Keeping the Light On

Think about what your life looks like right now in this hour. Are you happy, grieving, complacent, floating, on track or optimistic? All of the emotions that have wrapped themselves in the fabric of your daily life feel fresh and easily noted. Think about your life a year ago. Can you pinpoint specific emotions that you were feeling at the time? Can you even remember exactly what was happening one year ago? I don’t mean just a general “I was in school” or “I was starting keto”. I mean can you remember a single raw emotion that brought itself into your daily routine? If you can, I feel that it’s safe to assume that whether it was positive or negative, the emotion that you can pick out was a strong one. Something important happened to you and you remember how it felt. Other than situations like that, it can be very difficult to really remember our emotional state from one year ago.
            All of that to say, I really don’t know where I was last year. I know that I was planning my wedding, battling my senior year, and looking forward to a new and ‘better’ position at a job I loved. I was excited and looking forward to the future and everything that it held for me. I cannot pinpoint a single emotion for that time because I was so scattered. If I think back about two or more weeks my emotions seem almost too fresh.
            For a little bit of back-story, I have only ever had one job. If you know me, you know that it was the perfect job for me. I loved it. I started that job when I was in a very dark place in my personal life. I was lonely and scared of the future. This job gave me friends and hope. I grew up in a tiny box with some of the most incredible people to share the journey with. I went through a break up, the entirety of college, a new relationship, a wedding, and everything that happened in between while I worked my way up in that building.
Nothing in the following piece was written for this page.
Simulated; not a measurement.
{"reaction": "Mn(EtCp)2 + NH3 → Mn(EtCp)(NH2) + EtCpH", "what": "Exchange of EtCp in bis(ethylcyclopentadienyl)manganese with NH3, in the gas", "ligands": {"EtCp": "ethylcyclopentadienyl", "NH2": "amido"}, "about": "Each species is calculated as one uncharged molecule in vacuum, in its lowest form found, whatever its form in a real solid, liquid or vapour. Molecules are chosen to fill series, and some have never been made.", "series": ["Exchange of EtCp in M(EtCp)2 with NH3, in the gas", "Exchange of X in MnX2 with NH3, in the gas", "Exchange of EtCp in Mn(EtCp)2 with a co-reactant, in the gas"], "method": {"program": "The DFT code, in Gaussian basis sets, with all electrons and scalar relativity (X2C).", "structures": "Shapes, conformers and spins were searched with the learned potential OrbMol-v2. The lowest few of each spin were then relaxed in PBE0-D3(BJ), which also gave the harmonic vibrations. That used x2c-TZVPPall on C and H, and the energies' basis on other atoms.", "energies": "Single points on those structures, each with a search for lower electronic states, in x2c-TZVPPall (quadruple zeta from K on) with added diffuse functions, and with no counterpoise correction. Open shells are unrestricted, and so is a singlet where that lowers it. Each species has the spin that is lowest in ωB97M-V, which is the main method. ωB97M(2) is a double hybrid. Its second-order term can fail badly for a partly filled d shell, above all in the first row.", "thermal_terms": "An ideal gas at 1 bar, of rigid rotors with PBE0-D3(BJ)'s unscaled harmonic vibrations. The entropy of modes under about 100 cm⁻¹ is damped by Grimme's formula. Only one conformer counts, so entropies and free energies of floppy molecules are rough. All the methods share these terms, and the spin–orbit shift.", "charges_and_bond_orders": "Intrinsic charges and spin populations come from the DFT code's own form of intrinsic atomic orbitals, and bond orders are Wiberg–Mayer indices in similar orbitals.", "spin_orbit_coupling": "Only degenerate radicals' first-order lowering is counted, from their PBE0 orbitals, or for a free atom from the DFT code's built-in PBE atom."}, "check_against_measurements": "This reaction counts as unchecked, as the check had too few cases like it. On 30 measured exchange enthalpies (nearly all the mean, per ligand, of replacing all of a centre's halides, methyls or hydrides with HF or water), ωB97M-V is off by a mean of 5 kJ/mol (11%), and passes the marks that were set beforehand.", "check_of_the_search": "Of 139 random reactions that were searched again, with 2.5 times the effort and other random starts, 0 of 263 species and 2 of 32 saddles came out over 4 kJ/mol lower. The largest fall in a barrier was 41 kJ/mol (13%). The reaction enthalpies moved by a mean of 0.1 kJ/mol (0.04%). That leaves out 1 whose repeat hadn't ended.", "doubts": ["Some of these results are doubtful; see the notes after them."], "products_less_reactants": {"enthalpy_at_298_K_kJ_per_mol": {"ωB97M-V": 85.6, "PBE0-D3(BJ)": 50.5, "r²SCAN-D4": 100.2, "ωB97M(2)": 194.1}, "agreement": "The 4 values agree on its sign. They span 144 kJ/mol, or 168% of ωB97M-V's.", "its_parts_kJ_per_mol": {"ωB97M-V electronic energy": 94.3, "spin–orbit shift": 0.0, "PBE0-D3(BJ) zero-point energy": -10.9, "heating to 298 K": 2.3}, "PBE0-D3(BJ)_entropy_at_298_K_J_per_mol_K": 105, "ωB97M-V_Gibbs_energy_at_1_bar_kJ_per_mol": {"298 K": 54, "500 K": 34, "700 K": 15}, "D3(BJ)_dispersion's_part_of_PBE0's_value_kJ_per_mol": 15.7}, "barrier": {"path": "One step, in the reactant's spin, in which one molecule of the co-reactant binds to the centre, and passes a hydrogen to the leaving ligand's donor atom. No other mechanism was searched, and one may be faster. No saddle in the product's spin was searched, nor the crossing to it, so the real rate may be higher or lower by powers of ten. Any complex of the two reactants isn't calculated here. Where a Lewis acid meets a base such as NH3 or H2O, the barrier from their complex can be higher by 100 kJ/mol or more.", "search": "It's the lowest found in 40 tries with the learned potential OrbMol-v2, refined in PBE0-D3(BJ). It was followed downhill to both sides in PBE0-D3(BJ) too.", "check_against_measurements": "This kind of step is unchecked, as the check had no such case. A check on 9 measured activation energies (of β-hydride elimination from alkyls of B, Al and Ga, and of the decay of SiH4, Si2H6 and GeH4) missed its marks, as only 5 gave a saddle in PBE0. With ωB97M-V added for such saddles, 9 of the same cases give one, and ωB97M-V is off by a mean of 10 kJ/mol (6.3%), and most on Si2H6, whose saddle lies under its products. Its changes between like molecules are 83% off, and too few are clear for a verdict.", "notes": ["The saddle is a doublet, and leads to products of that spin or to their complex. Reaching the sextet product needs a change of spin, and a saddle in that spin may lie lower."], "from_the_separate_reactants_to_the_saddle_without_tunnelling": {"enthalpy_at_298_K_kJ_per_mol": {"ωB97M-V": 200.9, "PBE0-D3(BJ)": 176.1, "r²SCAN-D4": 155.6, "ωB97M(2)": 220.6}, "agreement": "The 4 values agree on its sign. They span 65 kJ/mol, or 32% of ωB97M-V's.", "its_parts_kJ_per_mol": {"ωB97M-V electronic energy": 212.1, "spin–orbit shift": 0.0, "PBE0-D3(BJ) zero-point energy": -7.7, "heating to 298 K": -3.6}, "PBE0-D3(BJ)_entropy_at_298_K_J_per_mol_K": -143, "ωB97M-V_Gibbs_energy_at_1_bar_kJ_per_mol": {"298 K": 243, "500 K": 274, "700 K": 304}, "D3(BJ)_dispersion's_part_of_PBE0's_value_kJ_per_mol": -11.0}, "saddle_in_PBE0-D3(BJ)": {"imaginary_wavenumber_cm⁻¹": 980, "breaking": [{"bond": "N–H", "length_Å": 1.459, "order": 0.33}, {"bond": "Mn–C", "length_Å": 2.974, "order": 0.03}], "forming": [{"bond": "C–H", "length_Å": 1.262, "order": 0.53}, {"bond": "Mn–N", "length_Å": 1.955, "order": 0.57}], "moving_hydrogen's_intrinsic_charge_e": 0.24, "centre's_intrinsic_charge_e": 0.99, "atoms_Å": "Mn 0.000 0.000 0.000; C -1.420 -1.686 1.996; C -1.769 -2.445 0.810; C -3.160 -2.884 0.502; C -3.329 -3.588 -0.832; C -0.678 -2.507 -0.022; C 0.472 -1.937 0.648; C 0.018 -1.397 1.856; H -1.851 -1.923 2.965; H -3.811 -2.002 0.538; H -3.512 -3.532 1.313; H -4.366 -3.891 -0.985; H -3.047 -2.936 -1.661; H -2.708 -4.484 -0.888; H -0.660 -2.950 -1.008; H 1.500 -2.129 0.377; H 0.653 -1.046 2.658; C 1.337 -0.219 -1.697; C 0.185 0.533 -2.051; C -0.799 0.180 -3.122; C -2.254 0.377 -2.726; C 0.191 1.697 -1.233; C 1.334 1.654 -0.391; C 2.035 0.469 -0.683; H 1.611 -1.176 -2.116; H -0.580 0.776 -4.016; H -0.637 -0.863 -3.408; H -2.455 1.415 -2.454; H -2.506 -0.251 -1.868; H -2.922 0.117 -3.549; H -0.547 2.484 -1.244; H 1.602 2.382 0.359; H 2.918 0.119 -0.171; N -1.642 0.630 0.854; H -1.910 -0.591 1.605; H -1.432 1.235 1.643; H -2.282 1.155 0.267"}}, "rates": {"method": "Transition-state theory for this one path, with no tunnelling or recrossing, for a free precursor molecule in 100 Pa of the co-reactant. It's capped where the step or its reverse would outrun the collisions of hard spheres 5 Å across. Where the two bind by over about 90 kJ/mol, most of the precursor can be held as their complex, and reacts more slowly than this. No saddle in the product's spin was searched, nor the crossing to it, so the real rate may be higher or lower by powers of ten. It's the forward rate alone, in the high-pressure limit, so a small molecule at a reactor's pressure can be far slower, and a surface far faster. The rates aren't checked against measurements, and an error of 10 kJ/mol changes one 8-fold at 300 °C. The methods share their entropies, whose error can be tenfold too, and isn't in the spread.", "200 °C": {"log10_of_the_rate_per_s": {"ωB97M-V": -19.8, "PBE0-D3(BJ)": -17.1, "r²SCAN-D4": -14.8, "ωB97M(2)": -22.0}, "spread_across_methods_in_powers_of_ten": 7.2, "in_ωB97M-V": {"set_by": "the saddle", "ΔH_kJ_per_mol": 202, "log10_of_the_prefactor_of_exp(−ΔH/RT)_per_s": 2.5}}, "300 °C": {"log10_of_the_rate_per_s": {"ωB97M-V": -15.9, "PBE0-D3(BJ)": -13.6, "r²SCAN-D4": -11.8, "ωB97M(2)": -17.7}, "spread_across_methods_in_powers_of_ten": 5.9, "in_ωB97M-V": {"set_by": "the saddle", "ΔH_kJ_per_mol": 202, "log10_of_the_prefactor_of_exp(−ΔH/RT)_per_s": 2.6}}, "400 °C": {"log10_of_the_rate_per_s": {"ωB97M-V": -13.1, "PBE0-D3(BJ)": -11.2, "r²SCAN-D4": -9.6, "ωB97M(2)": -14.7}, "spread_across_methods_in_powers_of_ten": 5.0, "in_ωB97M-V": {"set_by": "the saddle", "ΔH_kJ_per_mol": 204, "log10_of_the_prefactor_of_exp(−ΔH/RT)_per_s": 2.7}}}, "species": [{"species": "Mn(EtCp)2", "name": "bis(ethylcyclopentadienyl)manganese", "formula": "C14H18Mn", "spin": "doublet", "⟨S²⟩_in_ωB97M-V": 0.759, "spins_tried": ["doublet", "quartet", "sextet"], "electronic_energies_of_other_low_spins_over_this_one_kJ_per_mol": {"sextet": {"ωB97M-V": 9.0, "PBE0-D3(BJ)": -19.6, "r²SCAN-D4": 35.3, "ωB97M(2)": 118.3}}, "starts_relaxed": {"by the learned potential": 106, "by DFT, until clearly higher": 7}, "in_PBE0-D3(BJ)": {"bonds_to_the_centre": [{"ligand": "EtCp", "count": 2, "binds": "by 5 of its 5 possible donor atoms", "distances_Å": {"Mn–C": [2.065, 2.086, 2.098, 2.141, 2.164]}, "sum_of_those_bonds'_orders": 1.44, "ligand's_intrinsic_charge_e": -0.42}], "angles_degrees": {"EtCp–Mn–EtCp": [180]}, "centre's_charge_e": {"intrinsic": 0.84, "Bader": 0.93}, "centre's_intrinsic_spin_population": 1.07, "dipole_moment_D": 0.92, "highest_filled_level_eV": -5.17, "orbital_gap_eV": 4.13, "zero_point_energy_kJ_per_mol": 741.3, "entropy_at_298_K_J_per_mol_K": 495, "strongest_harmonic_infrared_bands_[cm⁻¹,km/mol]": [[809, 41], [878, 26], [3033, 51], [3051, 43], [3126, 111]], "atoms_Å": "Mn 0.000 0.000 0.000; C -1.557 -0.311 1.435; C -1.653 -1.321 0.452; C -2.833 -1.621 -0.415; C -3.822 -0.477 -0.548; C -0.413 -2.010 0.435; C 0.442 -1.435 1.418; C -0.275 -0.372 2.035; H -2.320 0.419 1.660; H -3.349 -2.498 -0.006; H -2.479 -1.923 -1.405; H -4.630 -0.737 -1.234; H -4.275 -0.229 0.414; H -3.331 0.423 -0.923; H -0.171 -2.839 -0.213; H 1.441 -1.758 1.662; H 0.088 0.275 2.818; C 1.280 0.208 -1.705; C -0.003 0.686 -2.051; C -0.874 0.198 -3.164; C -0.533 -1.196 -3.660; C -0.323 1.728 -1.142; C 0.768 1.900 -0.244; C 1.763 0.947 -0.596; H 1.790 -0.617 -2.177; H -1.917 0.233 -2.840; H -0.798 0.906 -3.998; H -0.567 -1.921 -2.844; H 0.468 -1.232 -4.093; H -1.236 -1.517 -4.431; H -1.242 2.296 -1.144; H 0.836 2.633 0.545; H 2.716 0.807 -0.110"}}, {"species": "NH3", "name": "ammonia", "formula": "H3N", "smiles": "N", "spin": "singlet"}, {"species": "Mn(EtCp)(NH2)", "name": "amido(ethylcyclopentadienyl)manganese", "formula": "C7H11MnN", "spin": "sextet", "⟨S²⟩_in_ωB97M-V": 8.759, "spins_tried": ["doublet", "quartet", "sextet"], "starts_relaxed": {"by the learned potential": 54, "by DFT, until clearly higher": 6}, "in_PBE0-D3(BJ)": {"bonds_to_the_centre": [{"ligand": "EtCp", "count": 1, "binds": "by 5 of its 5 possible donor atoms", "distances_Å": {"Mn–C": [2.317, 2.322, 2.351, 2.365, 2.403]}, "sum_of_those_bonds'_orders": 0.63, "ligand's_intrinsic_charge_e": -0.74}, {"ligand": "NH2", "count": 1, "distances_Å": {"Mn–N": 1.896}, "bond_order": 0.75, "relaxed_force_constant_N_per_m": 271, "ligand's_intrinsic_charge_e": -0.59}], "angles_degrees": {"EtCp–Mn–N": [167]}, "centre's_charge_e": {"intrinsic": 1.32, "Bader": 1.26}, "centre's_intrinsic_spin_population": 4.76, "dipole_moment_D": 0.37, "highest_filled_level_eV": -5.3, "orbital_gap_eV": 4.14, "zero_point_energy_kJ_per_mol": 428.7, "entropy_at_298_K_J_per_mol_K": 453, "strongest_harmonic_infrared_bands_[cm⁻¹,km/mol]": [[252, 98], [633, 125], [789, 106], [3038, 50], [3120, 66]], "atoms_Å": "Mn 0.000 0.000 0.000; C 1.817 -1.370 0.644; C 2.158 -0.061 1.056; C 3.333 0.736 0.584; C 2.975 2.131 0.086; C 1.183 0.345 2.002; C 0.262 -0.717 2.187; C 0.651 -1.780 1.341; H 2.370 -1.962 -0.072; H 3.835 0.180 -0.212; H 4.060 0.820 1.399; H 3.864 2.672 -0.242; H 2.279 2.078 -0.755; H 2.500 2.720 0.873; H 1.161 1.292 2.522; H -0.577 -0.719 2.867; H 0.165 -2.741 1.259; N -0.785 0.848 -1.503; H -1.080 0.373 -2.343; H -1.237 1.749 -1.480"}}, {"species": "EtCpH", "name": "1-ethylcyclopentadiene", "formula": "C7H10", "smiles": "CCC1=CC=CC1", "spin": "singlet"}], "notes_on_the_results": {"doubts": ["Without the double hybrid the functionals' values of the reaction energy still span 50 kJ/mol, and no CCSD(T) decides between them.", "The reaction energy by ωB97M(2) lies 94 kJ/mol outside the range of ωB97M-V, PBE0-D3(BJ) and r²SCAN-D4. Either side may be wrong, as where one determinant describes a species badly.", "Without the double hybrid the functionals' values of the barrier still span 45 kJ/mol, and no CCSD(T) decides between them.", "The methods disagree on the spin of Mn(EtCp)2: the sextet is lower in PBE0-D3(BJ). Every value is for the doublet."]}, "run_times": ["search over shapes, conformers and spins, with the learned potential OrbMol-v2, 4 runs (4 to 33 atoms): 11 to 598 s each on 4 vCPUs (AMD EPYC).", "PBE0-D3(BJ) relaxations and vibrations, in the DFT code (33 atoms): 2,796 s on 16 vCPUs (AMD EPYC).", "single points in four functionals, with PBE0's charges and bond orders, in the DFT code, 3 runs (33 to 37 atoms): 215 to 1,095 s each on 16 vCPUs (AMD EPYC).", "PBE0-D3(BJ) relaxations and vibrations, in the DFT code (4 atoms): 7 s on 4 vCPUs (AMD EPYC).", "single points in four functionals, with PBE0's charges and bond orders, in the DFT code (4 atoms): 15 s on 4 vCPUs (AMD EPYC).", "PBE0-D3(BJ) relaxations and vibrations, in the DFT code, 2 runs (17 to 20 atoms): 26 to 1,123 s each on 8 vCPUs (AMD EPYC).", "single points in four functionals, with PBE0's charges and bond orders, in the DFT code, 2 runs (17 to 20 atoms): 40 to 146 s each on 8 vCPUs (AMD EPYC).", "search for the saddle point, with the learned potential OrbMol-v2 (37 atoms): 1,475 s on 4 vCPUs (AMD EPYC).", "PBE0-D3(BJ) saddle search and vibrations, in the DFT code (37 atoms): 4,154 s on 16 vCPUs (AMD EPYC)."]}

That building was my second home and those people were my second family. I cannot even express the importance and impact that my first job had on me as a person.
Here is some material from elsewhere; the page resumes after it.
unless it decomposes"], "rev-vdW-DF2": ["stays unless it decomposes", "stays unless it decomposes", "stays unless it decomposes"], "optB88-vdW": ["stays unless it decomposes", "stays unless it decomposes", "stays unless it decomposes"], "HSE06-D3(BJ)": ["stays unless it decomposes", "stays unless it decomposes", "stays unless it decomposes"], "ωB97M-V": ["stays unless it decomposes", "stays unless it decomposes", "stays unless it decomposes"]}}, "log10_of_the_precursor's_uptake_on_W(110)_over_that_on_ZrO₂": {"without the inhibitor": {"r²SCAN+rVV10": [0.0, 0.0, 0.0], "rev-vdW-DF2": [0.0, 0.0, 0.0], "optB88-vdW": [0.0, 0.0, 0.0], "spread": [0.0, 0.0, 0.0]}, "with a full layer wherever the inhibitor stays": {"r²SCAN+rVV10": [33.2, null, null], "rev-vdW-DF2": [35.3, null, null], "optB88-vdW": [35.0, null, null], "spread": [2.1, null, null]}, "with one molecule missing from each such layer": {"r²SCAN+rVV10": [0.0, null, null], "rev-vdW-DF2": [0.0, null, null], "optB88-vdW": [0.0, null, null], "spread": [0.0, null, null]}}, "at_250_C": {"the inhibitor": "By r²SCAN+rVV10, on W(110) the inhibitor thins or decomposes, and on ZrO₂ it stays unless it decomposes. On W(110) heat breaks up a better-held molecule of the layer in very roughly 10^0 s (C₅H₁₃O₂Si* → C₃H₇* + C₂H₆O₂Si*, +1.1 eV), though its fragments may rejoin. What that leaves can differ from the calculated gap. On W(110) H₂O removes a better-held molecule of the layer in very roughly 10^-3 s (C₅H₁₃O₂Si* + H₂O → C₅H₁₄O₂Si + OH*, +0.9 eV), which may only thin it, as it's crowded. What that leaves can differ from the calculated gap. On ZrO₂ no path was found for a loss by heat (C₅H₁₃O₂Si* + H* → C₃H₈ + C₂H₆O₂Si*), but its energy is only +0.7 eV, so heat may thin the layer. On ZrO₂ each of its molecules keeps a reactive group on its Si, whose further reactions are left out. On ZrO₂ no rate is given for the layer's loss by heat or H₂O.", "without the inhibitor": "By r²SCAN+rVV10, on W(110) the precursor binds by 4.0 eV and stays, and is assumed to be taken up at every collision, which is an upper limit, as any barrier on its way in is left out. On ZrO₂ the precursor binds by 3.0 eV and stays, and is assumed to be taken up at every collision, which is an upper limit, as any barrier on its way in is left out. On ZrO₂ the face has to rearrange to reach its bound state. Its calculated uptake is within tenfold on the two by all 3 methods. It's over 1 s⁻¹ on both by all 3 methods.", "with a full layer wherever the inhibitor stays": "By r²SCAN+rVV10, on W(110) the precursor's uptake isn't known here. On ZrO₂ the precursor is taken up by reacting (O–H* + Hf(NMe₂)₄ → O–Hf(NMe₂)₃* + HNMe₂), at under 10^-10 s⁻¹. On ZrO₂ some sorts of reaction weren't searched, and could be faster.", "with one molecule missing from each such layer": "By r²SCAN+rVV10, on W(110) the precursor's uptake isn't known here. On ZrO₂ the precursor is taken up by reacting (O–H* + Hf(NMe₂)₄ → O–Hf(NMe₂)₃* + HNMe₂), at about 10^4 s⁻¹."}}, "run_times": {"about": "Measured hours of all the calculations that this pair draws on, most of which other records share. A card is a GPU.", "programs": ["dft", "dft", "PET-MAD-S 1.6.0", "simple-dftd3 1.7"], "r²SCAN+rVV10": {"core_hours": 2116.03}, "rev-vdW-DF2": {"core_hours": 178.38}, "optB88-vdW": {"core_hours": 185.14}, "HSE06-D3(BJ)": {"core_hours": 39.74, "card_hours": 0.17}, "ωB97M-V": {"core_hours": 219.29, "card_hours": 0.41}, "searches, and other runs": {"core_hours": 958.83, "card_hours": 0.37}}}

            Up until recently, this job was my place. I loved being there. We all know that things change and this little building was no different. The crew changed, attitudes changed, and the environment changed. A younger crew brought with them some extra drama. A personal life event made work steadily become more hostile. Tired of trying to defend myself so constantly, I began looking for another job, knowing that I wanted to leave before the job became something bitter to me. Long story short, I did not succeed. However, God was watching me and gave me an incredible new job just as my current one became unbearable.
            Just to clarify before I go on, I am doing just fine. I am happy and excited about everything that is coming my way. Back to my original point: everything that has happened recently was crushing me. I felt myself slipping into a dark place and I was struggling to see a light at the end of the tunnel. Just as it was all falling apart and I was crumbling, the tunnel opened and all I can see is light.

All of this to say that God has shown me again and again that even when I feel myself sinking, He is planning ahead and preparing everything(including me). I know that no matter how dark I feel, as long as I keep moving forward I will find the light again. This is why no matter what my circumstances are, I will pull myself out of bed. Even if my feet are dragging, my head is fuzzy, or I feel numb. Even if I am full of joy, full of energy, and succeeding, I will fall to my knees and ask my Father to help me through the day. Even if the day before me seems easy and exciting, I do not want to go through it without acknowledging that I am not going through it alone. I have the blessing of knowing that I never have to go through this life on my own. If I am surrounded by darkness, it is the Light inside of me that will get me through. I also know that when I look back a year from now, even if I remember my sadness it will not cut the way that it did so recently. Time can seem slow, but it does heal. If the darkness is around you right now, I am thinking of you and I know that even though it may not feel like it, it will get better. I could not tell you about a dark time in my life that never got better in the end, and I pray you will never be able to either.